The ability to navigate such dilemmas is what, in many ways, distinguishes us from machines which generally operate algorithmically and in binary terms and in a world of AI, it is the tasks and questions that carry most moral ambiguity that will fall to you as the human in the system while the machines take care of those that have clear cut binary answers. Developing and strengthening your ability to navigate such ethical dilemmas will thus stand you in good stead in your own future career because these ethical dilemmas are everywhere and no less so in the public administration.

They are called dilemmas because one can’t provide a simple answer to them. Yet there are ways of navigating them and a lot has been studied and written on the subject that I’d urge you to go and engage in further study of, save to say that one of those ways of navigating ethical dilemmas that I personally find compelling is the one referred to as the categorical imperative, as coined by German philosopher, Immanuel Kant – it stands on the following central principle : act only according to that maxim which you can will to become universal law. In simple terms that means that before you act, you should ask yourself if you would be happy to live in a world where everyone behaved in the same way that you do. If you, for instance, are a person who blows your nose and then throws the tissue paper on the floor, would you be happy to live in a world where everyone also blew their noses and threw them on the floor instead of the bin? The answer to that question should then assist you to resolve most of what you would experience as ethical dilemmas.

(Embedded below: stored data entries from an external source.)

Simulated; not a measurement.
{"formula": "Si", "space_group": "Imma", "property": "spin–orbit splittings at the band edges", "method": {"name": "r²SCAN with spin–orbit coupling", "program": "dft", "known_error": "In our tests on 11 semiconductors with no atom heavier than tellurium, r²SCAN's split-off energies were typically 5% under the measured ones (in Carrier and Wei, arXiv:cond-mat/0403409), while its gaps are usually too narrow, and its spin splittings have had only one test against measurement (Sakano et al., arXiv:1205.3005)."}, "notes": ["The bands, and so the gap, were made self-consistent with spin–orbit coupling, with no atom moved.", "The crystal has an inversion, which with time reversal keeps every level twofold, so no band's spins are split.", "Coordinates of k are in the reciprocal axes of the conventional cell."], "caution": "The crystal's structure or ground state is in some doubt; see the notes after the results.", "values": {"r²SCAN_gap_without_the_coupling_eV": 1.06, "r²SCAN_gap_with_the_coupling_eV": 1.06, "valence_top_at": "Γ", "conduction_bottom_at": "near k = (0.5, 0.21, 0.5)", "valence_spin_splitting_meV": 0, "valence_spin_splitting_coefficient_α_eV_Å": 0, "conduction_spin_splitting_meV": 0, "conduction_spin_splitting_coefficient_α_eV_Å": 0}, "measured": ["Measured on Si (phase not stated): band gap 1.1 eV (indirect, bulk).", "Measured on Si (diamond-type): band gap 1.1 eV (indirect).", "Measured on Si (cubic, Fd-3m): band gap 1.12 eV (298 K)."], "structure": {"cell": {"a": 3.851, "b": 7.359, "c": 17.584}, "sites": [["Si", "4e", 0, 0.25, 0.2093], ["Si", "4e", 0, 0.25, 0.7861], ["Si", "8h", 0, 0.0094, 0.8695], ["Si", "8h", 0, 0.0802, 0.5583]], "relaxed_in": "r²SCAN", "starting_structure": "a calculated one from the Open Quantum Materials Database"}, "ground_state": {"method": "r²SCAN", "program": "dft", "energy_above_hull_meV_per_atom": 78, "magnetic_order": "none"}, "notes_on_the_results": {"notes": ["Without the coupling, neither edge is a threefold level that lies clear of the other bands, so no split-off energy is given.", "The remaining notes are on the crystal's structure and ground state.", "Another structure of this formula, a measured one (COD 4104917) in space group Fd-3m, lies 78 meV per atom below the crystal.", "At its size, the gap in r²SCAN is typically 20 to 40% too narrow, by our tests, and can be under half the real one."]}, "run_times": {"this_property": ["r²SCAN+SOC single point with band energies (12 atoms, 40 k-points, with a search for the band edges over many further k-points): 6 s on 16 vCPUs (AMD EPYC)."]}}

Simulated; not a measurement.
{"formula": "Ag5As", "space_group": "Cm", "property": "Bader charges", "method": {"name": "r²SCAN, with Bader's analysis of the density", "program": "our DFT code", "known_error": "In our tests on over 100 crystals, our DFT code's and VASP's mean charges of an element differed by 0.01 e in the median, and by about 0.3 e at most, in perchlorates, where our DFT code's match a calculation with all the electrons."}, "notes": ["Sites are numbered by element in the order of the structure's list, and are given only where an element's atoms differ by 0.05 e or more.", "A Bader charge is not an oxidation state: in a salt it's usually smaller, and in an alloy it also counts how the atoms share the space.", "Our own script averages the atoms' charges, and gives any maximum of the density on a bond between two like atoms of a non-metal or metalloid to those atoms.", "Electrons between the atoms, as in an electride, count as an atom's unless the density has a maximum there."], "values": {"mean_charges_e": {"Ag": 0.05, "As": -0.25}, "charges_of_unlike_sites_e": {"Ag1": 0.07, "Ag2": 0.05, "Ag3": 0.05, "Ag4": 0.05, "Ag5": 0.02}, "mean_basin_volumes_Å3": {"Ag": 17.3, "As": 19.4}}, "structure": {"cell": {"a": 10.776, "b": 2.909, "c": 6.962, "beta": 104.37}, "sites": [["Ag", "2a", 0, 0, 0], ["Ag", "2a", 0.0515, 0, 0.6099], ["Ag", "2a", 0.3291, 0, 0.6672], ["Ag", "2a", 0.3915, 0, 0.2847], ["Ag", "2a", 0.6655, 0, 0.3348], ["As", "2a", 0.725, 0, 0.9547]], "relaxed_in": "r²SCAN", "starting_structure": "a calculated one from the Alexandria database"}, "ground_state": {"method": "r²SCAN", "program": "our DFT code", "energy_above_hull_meV_per_atom": 73, "magnetic_order": "none"}, "run_times": {"this_property": ["Our DFT code, r²SCAN single point with Bader charges (6 atoms, 960 k-points): 84 s on 4 vCPUs (Intel Xeon)."]}}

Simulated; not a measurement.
{"formula": "C12H6Br4O4S", "space_group": "C2/c", "property": "spin–orbit splittings at the band edges", "method": {"name": "r²SCAN with spin–orbit coupling", "program": "dft", "known_error": "In our tests on 11 semiconductors with no atom heavier than tellurium, r²SCAN's split-off energies were typically 5% under the measured ones (in Carrier and Wei, arXiv:cond-mat/0403409), while its gaps are usually too narrow, and its spin splittings have had only one test against measurement (Sakano et al., arXiv:1205.3005)."}, "notes": ["The bands, and so the gap, were made self-consistent with spin–orbit coupling, with no atom moved.", "The crystal has an inversion, which with time reversal keeps every level twofold, so no band's spins are split.", "Coordinates of k are in the reciprocal axes of the conventional cell.", "The remaining notes are on the crystal's structure and ground state.", "In a crystal of molecules, the gap in r²SCAN+rVV10 was typically 35 to 45% narrower than by G₀W₀ in our tests."], "structure": {"cell": {"a": 13.496, "b": 11.929, "c": 9.104, "beta": 92.34}, "sites": [["C", "8f", 0.0732, 0.2035, 0.4316], ["C", "8f", 0.0938, 0.2741, 0.3148], ["C", "8f", 0.1432, 0.1252, 0.4768], ["C", "8f", 0.1828, 0.2676, 0.2437], ["C", "8f", 0.2344, 0.115, 0.4084], ["C", "8f", 0.2482, 0.3114, 0.7081], ["H", "8f", 0.0031, 0.208, 0.4851], ["H", "8f", 0.1433, 0.4698, 0.5997], ["H", "8f", 0.1973, 0.3221, 0.1519], ["O", "8f", 0.0372, 0.4273, 0.1265], ["O", "8f", 0.2034, 0.4641, 0.5434], ["S", "4e", 0, 0.3664, 0.25], ["Br", "8f", 0.1164, 0.0276, 0.6328], ["Br", "8f", 0.1281, 0.3276, 0.805]], "relaxed_in": "r²SCAN+rVV10", "starting_structure": "a measured one from the Crystallography Open Database"}, "values": {"r²SCAN_gap_without_the_coupling_eV": 3.31, "r²SCAN_gap_with_the_coupling_eV": 3.31, "valence_top_at": "near k = (0, 0.67, 0)", "conduction_bottom_at": "near k = (0.31, 0.02, −0.27)", "valence_spin_splitting_meV": 0, "valence_spin_splitting_coefficient_α_eV_Å": 0, "conduction_spin_splitting_meV": 0, "conduction_spin_splitting_coefficient_α_eV_Å": 0}, "ground_state": {"method": "r²SCAN+rVV10", "program": "dft", "energy_above_hull_meV_per_atom": 265, "magnetic_order": "none"}, "notes_on_the_results": {"notes": ["Without the coupling, neither edge is a threefold level that lies clear of the other bands, so no split-off energy is given."]}, "run_times": {"this_property": ["r²SCAN single point, 2 runs (54 atoms): 6 s (18 k-points) and 9 s (48 k-points) on 16 vCPUs (AMD EPYC).", "r²SCAN single point with band energies, 3 runs (54 atoms, 18 k-points): from 10 s (bands at 15 k-points) to 56 s (bands at 59 k-points) on 16 vCPUs, summing to 79 s.", "r²SCAN+SOC single point with band energies (54 atoms, 18 k-points, with a search for the band edges over many further k-points): 44 s on 16 vCPUs (Intel Xeon).", "Together these used 37 vCPU-minutes."]}}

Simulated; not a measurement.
{"formula": "Ba3P2O2S6", "space_group": "P-3m1", "property": "lattice thermal conductivity", "of": {"temperature_K": 300}, "method": {"name": "harmonic phonons by finite displacements in r²SCAN+rVV10", "program": "Our DFT code for the forces and phonopy 4.13 for the interpolation, with our own scripts for the force constants and sums", "known_error": "In our tests of r²SCAN, 11 of 136 crystals with a measured structure had an imaginary mode, and in 7 crystals whose lowest mode was at 20i to 73i cm⁻¹, VASP's lay within 9 cm⁻¹ of it."}, "notes": ["The remaining notes are on the crystal's structure and ground state.", "The gap in r²SCAN+rVV10 is typically 20 to 30% too narrow, by our tests."], "caution": "Some of these results are doubtful; see the notes after them.", "values": {"conductivity_W_per_m_K": null}, "structure": {"cell": {"a": 6.813, "c": 7.811}, "sites": [["Ba", "1a", 0, 0, 0], ["Ba", "2d", "1/3", "2/3", 0.3386], ["P", "2d", "1/3", "2/3", 0.8087], ["O", "2d", "1/3", "2/3", 0.003], ["S", "6i", 0.1748, 0.8252, 0.7011]], "relaxed_in": "r²SCAN+rVV10", "starting_structure": "a calculated one, made by putting other elements into a structure from the Materials Project or the Crystallography Open Database and relaxing it with the learned potential PET-OMat"}, "ground_state": {"method": "r²SCAN+rVV10", "program": "our DFT code", "energy_above_hull_meV_per_atom": 42, "magnetic_order": "none"}, "notes_on_the_results": {"notes": ["No conductivity was calculated, since the Boltzmann equation needs every phonon to be real.", "There are imaginary modes at 4 of the 4 wavevectors that were calculated. The lowest calculated mode is 51i cm⁻¹ at L. It has 58% of its kinetic energy on Ba, 22% on S and 17% on O. O moves furthest. So the crystal would distort at 0 K, unless zero-point motion prevents it. Heat can make such a structure stable, which harmonic phonons can't show."]}, "run_times": {"this_property": ["Our DFT code, r²SCAN+rVV10 single point (13 atoms, 144 k-points): 17 s on 4 vCPUs (AMD EPYC).", "Our DFT code, r²SCAN+rVV10 single point, 44 runs: from 10 s (13 atoms, 144 k-points) to 37 s (26 atoms, 72 k-points) on 16 vCPUs, summing to 16 min.", "Our DFT code, r²SCAN DFPT permittivity and Born charges with their ground state (13 atoms, 4×4×4 k-mesh, further k-points of its own for the field's response): 27 s on 16 vCPUs (AMD EPYC).", "phonopy, phonon spectrum and thermal properties from given force constants (13 atoms): 3 s on 4 vCPUs (AMD EPYC).", "phonopy, phonon density of states from given force constants (13 atoms): 2 s on 4 vCPUs (AMD EPYC).", "Together these used 4.5 vCPU-hours."]}}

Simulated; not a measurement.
{"formula": "Ni12ZnIn3", "space_group": "P4/mmm", "property": "electric field gradients and quadrupole couplings", "method": {"name": "r²SCAN", "program": "dft", "known_error": "In our tests on 74 crystals, none a known magnet or with a U, 83 quadrupole couplings lay typically 10% from the measured ones, but small ones can be far off, and in four salts with nearly degenerate d orbitals Fe's Mössbauer splittings were mostly 1.6 to 3 times too large."}, "notes": ["Spin–orbit coupling is left out, which can move the gradients at and beside In. In our tests it moved some heavy elements' by next to nothing, and Bi's in Bi₂Se₃ by over half.", "The gradients are those of the magnetic state, whose order, uneven filling of the orbitals or slight distortion can give a site a gradient or an asymmetry that the structure's symmetry forbids. An NQR line leaves out the hyperfine field of that order, which would split it.", "The remaining notes are on the crystal's structure and ground state.", "r²SCAN can give a metal moments that are too large, or that the real one lacks, and can choose the wrong order."], "caution": "Some of these results are doubtful; see the notes after them.", "values": {"sites": null}, "structure": {"cell": {"a": 3.672, "c": 14.534}, "sites": [["Ni", "1a", 0, 0, 0], ["Ni", "1b", 0, 0, 0.5], ["Ni", "2g", 0, 0, 0.2446], ["Ni", "4i", 0, 0.5, 0.114], ["Ni", "4i", 0, 0.5, 0.3715], ["Zn", "1c", 0.5, 0.5, 0], ["In", "1d", 0.5, 0.5, 0.5], ["In", "2h", 0.5, 0.5, 0.2423]], "relaxed_in": "r²SCAN", "starting_structure": "a guess, made by putting other elements into a known structure and scaling its cell"}, "ground_state": {"method": "r²SCAN", "program": "dft", "energy_above_hull_meV_per_atom": 62, "magnetic_order": "ferromagnetic"}, "notes_on_the_results": {"notes": ["The gradients are for atoms at rest. Vzz is the tensor's principal value of largest size, in 10²¹ V/m², and η its asymmetry. C_Q is the size of eQVzz/h, for ¹¹⁵In, which has spin 9/2 and Q = +772 mb (Stone, IAEA, INDC(NDS)-0833, 2021). A site's number counts its element's sites in the structure's order. None is given as a value, since a gradient at In didn't settle.", "At In1, Vzz = −0.28 along c and η = 0, so ¹¹⁵In has C_Q = 5.22 MHz and its highest NQR line at 0.871 MHz.", "The gradient at In2 didn't settle, since its Vzz of about +0.06 changes by 0.06 on a coarser mesh of k-points.", "By Löwdin's projections, In1's p orbital along the axis of Vzz holds 0.87 electrons, and the two across it 0.86 each on average. These counts move charge from anions to cations, so they compare only between sites with like neighbours, and to about 0.03 electron. In our tests an imbalance of under 0.2 electron followed the gradient poorly.", "Vzz at other sites: Ni1 +0.27, Ni2 −0.76, Ni3 −0.69, Ni4 +0.42, Ni5 −0.57 (with η = 0.91, so of unsure sign), Zn +0.41.", "At another element's site that isn't called unsure, a coarser mesh of k-points may change the gradient by up to a quarter, or by 0.04 × 10²¹ V/m² where it is small."]}, "run_times": {"this_property": ["r²SCAN single point with electric field gradients, 2 runs (16 atoms, spin-polarised): 77 s (484 k-points) and 2.6 min (972 k-points) on 16 vCPUs (Intel Xeon).", "r²SCAN single point (16 atoms, 1,296 k-points, spin-polarised): 2.5 min on 16 vCPUs (Intel Xeon).", "Together these used 1.7 vCPU-hours."]}}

On corruption, if you read the Prevention and Combating of Corrupt Activities Act (PRECCA) – as I imagine many of you might have - you will see that corruption is said to occur when a person directly or indirectly gives, offers, accepts, or agrees to accept any gratification in order to act improperly, dishonestly, unlawfully, or in a biased manner in the exercise of power, duties, or authority. So in simple terms and to link it to the conversation of ethics – if you give or receive any benefit to someone to act improperly, dishonestly, unlawfully, or in a biased manner in the exercise of their duties or authority then you are acting corruptly whether you are giving a traffic officer cooldrink to get out of a speeding ticket or you are paying someone’s children’s school fees so that they can direct a tender to you or you are demanding that someone sleeps with you in order for you to give them a job then you are committing corruption, whether or not the parties involved work for the government.

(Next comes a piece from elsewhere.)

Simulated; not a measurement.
{"formula": "Ca2Cu3Ga", "space_group": "P6_3/mmc", "property": "electric field gradients and quadrupole couplings", "method": {"name": "r²SCAN", "program": "dft", "known_error": "In our tests on 74 crystals, 83 quadrupole couplings of various elements lay typically 10% from the measured ones, and within 25% four times in five, though small ones can be far off."}, "notes": ["The gradients are for atoms at rest. Vzz is the tensor's principal value of largest size. A coupling is the size of eQVzz/h, for the isotope's tabulated quadrupole moment Q (Stone, IAEA, INDC(NDS)-0833, 2021)."], "caution": "Some of these results are doubtful; see the notes after them.", "structure": {"cell": {"a": 5.362, "c": 8.523}, "sites": [["Ca", "4f", "1/3", "2/3", 0.058], ["Cu", "6h", 0.834, 0.668, 0.25], ["Ga", "2a", 0, 0, 0]], "relaxed_in": "r²SCAN", "starting_structure": "a calculated one from the Alexandria database"}, "values": {"sites": {"Ca": {"Vzz_1e21_V_per_m2": 0.38, "asymmetry": 0.0, "isotope": "43Ca", "quadrupole_coupling_size_MHz": 0.378, "highest_NQR_line_MHz": 0.081}, "Cu": {"Vzz_1e21_V_per_m2": 2.8, "asymmetry": 0.94, "Vzz_axis": "at right angles to c", "isotope": "63Cu", "quadrupole_coupling_size_MHz": 14.9, "highest_NQR_line_MHz": 8.48}, "Ga": {"Vzz_1e21_V_per_m2": 2.31, "asymmetry": 0.0, "isotope": "69Ga", "quadrupole_coupling_size_MHz": 9.57, "highest_NQR_line_MHz": 4.78}}}, "ground_state": {"method": "r²SCAN", "program": "dft", "energy_above_hull_meV_per_atom": 38, "magnetic_order": "none"}, "notes_on_the_results": {"notes": ["By Löwdin's projections, Cu's d orbitals hold 9.75 electrons, and dxy + dx²−y² − (dxz + dyz)/2 − dz² is −0.01, with z along the axis of Vzz. These counts move charge from anions to cations, so they compare only between sites with like neighbours, and to about 0.03 electron. A positive imbalance makes Vzz more positive, but uneven p orbitals, which aren't counted, often outweigh it.", "At Ca and Ga, a coarser mesh of k-points may change the gradient by up to a quarter, or by 0.04 × 10²¹ V/m² where it is small.", "Where the asymmetry is near 1, Vzz's sign and axis say little."]}, "run_times": {"this_property": ["r²SCAN single point with electric field gradients (12 atoms, 1,152 k-points): 11 s on 16 vCPUs (AMD EPYC).", "r²SCAN single point with electric field gradients (12 atoms, 486 k-points): 20 s on 4 vCPUs (AMD EPYC).", "r²SCAN single point (12 atoms, 486 k-points): 29 s on 4 vCPUs (AMD EPYC).", "Together these used 6.2 vCPU-minutes."]}}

There are a multitude and inexhaustive ways in which corruption shows up in the public service and so it is quite difficult to try and provide you with a comprehensive list of corrupt activities that we come across in the course of our audit – what might, perhaps, be more helpful and an easy way for you to figure out the various ways in which corruption manifests is to go back to those reasons that I addressed earlier for why there is no water in the taps and to note that any time where those reasons – Existence, Eligibility, Availability of resources, Economic procurement of resources, Efficient utilization of resources, and Effective utilization of resources -  materialises because someone, somewhere has directly or indirectly given, offered, accepted, or agreed to accept a gratification in order to act improperly, dishonestly, unlawfully, or in a biased manner in the exercise of power, duties, or authority then you have corruption.

Let me give you an example of what we’ve come across in our audits and how they relates to the framework I’ve provided you:

In October 2019, the department appointed a contractor to construct 300 low-cost houses for residents of Tladistad in Moretele. The project’s expected completion date was January 2021 at a cost of R38,18 million. The accounting officer approved the extension of the contract by R7,03 million without an increase in the scope of work, but could not provide evidence of valid reasons for the extension as assessed by the adjudication committee. The non-compliance with the PFMA resulted in irregular expenditure of R29,50 million.

The project has been delayed by more than four years and only 102 of the 300 houses have been certified as complete. The project cost is almost at 75% of the initial contract value, but the project completion is standing at only 34%. Our audit also identified weaknesses such as poor workmanship as roofs were not constructed per the specifications.

Due to financial constraints, the department instructed the contractor to reduce the number of houses to 258 and complete only works already in progress. The contractor rectified roof defects on only 13 houses, for which R195 000 was paid. Owing to slow progress, the department issued a letter in February 2025 that required completion by September 2025, failing which the agreement would be terminated. The 198 intended beneficiaries have not received a decent structure to raise their families and the public has not derived the value associated with the spending. 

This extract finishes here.